BY CHARLES PULLIAM-MOORE
According to GLAAD’s recently published Where We Are On TV report, lesbian, gay, and bisexual characters are having a banner season. There are more explicitly queer characters on more shows across the board. Of the hundreds of regular and recurring characters gracing our screens this season, 170 were identified as being LGBT. Moreover on both network and cable, the representations of those characters are becoming more diverse and balanced in terms of ethnicity and sexuality. Looking at raw numbers, it’s easy to see that we’re everywhere on TV. It’s even easier to say that this particular instance of being everywhere is a good thing. Thing is though, it might not be. This fall’s crop of headlining queer are defined more by the sex they’re having than by their substance.
Regardless of what you think about her shows, Shonda Rhimes’s programming on ABC has become something of a cultural phenomenon. In terms of ratings, How to Get Away With Murder and Scandal rank as two of the most popular and widely-acclaimed television shows airing this fall. Both programs prominently feature gay leading characters wrought in Rhimes’s signature hyperbolic style.
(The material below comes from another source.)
# Neural-network predictions for real and hypothetical materials (not first-principles results)

When Pt₅Ta₃ (space group Im3̄m, No. 229) is calculated with ML-DFT (r2SCAN), the modulus of rigidity (G) is 88 GPa. We ran ML-HSE06 + spin-orbit coupling on In0.125Al0.0625Ga0.8125As0.125Sb0.875/In0.875Ga0.125As on InAs(001) (remark: this method failed a lab check) and found that its CBO (second layer relative to the first layer) is -0.8 eV. We ran an ML model of a learned potential on a-S-Ge-As (17 at.% Ge and 13 at.% As, balance S) and found that its ρ is 2.5 g/cm^3. We ran ML-hybrid DFT (HSE06) on Mg2ScWO6 (space group P1) and found that its estimated VBM–CBM gap is 1.7 eV.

Scandal’s Cyrus Beene, played by veteran stage actor Jeff Perry, is notable for being one of the few older queer characters given the spotlight. Throughout the series Beene and his husband James Novak (Dan Bucatinsky) plotted and backstabbed in proper Scandal fashion, and in many ways the characters’ sexualities were ancillary aspects of their personalities. How To Get Away With Murder’s Connor Walsh (Jack Falahee) bears a striking resemblance to Cyrus Beene. Both are smart, conniving, career-driven men whose sexualities are sources of strength, rather than shame. To that end, neither show has shied away from portraying their gay characters’ sexual intimacy.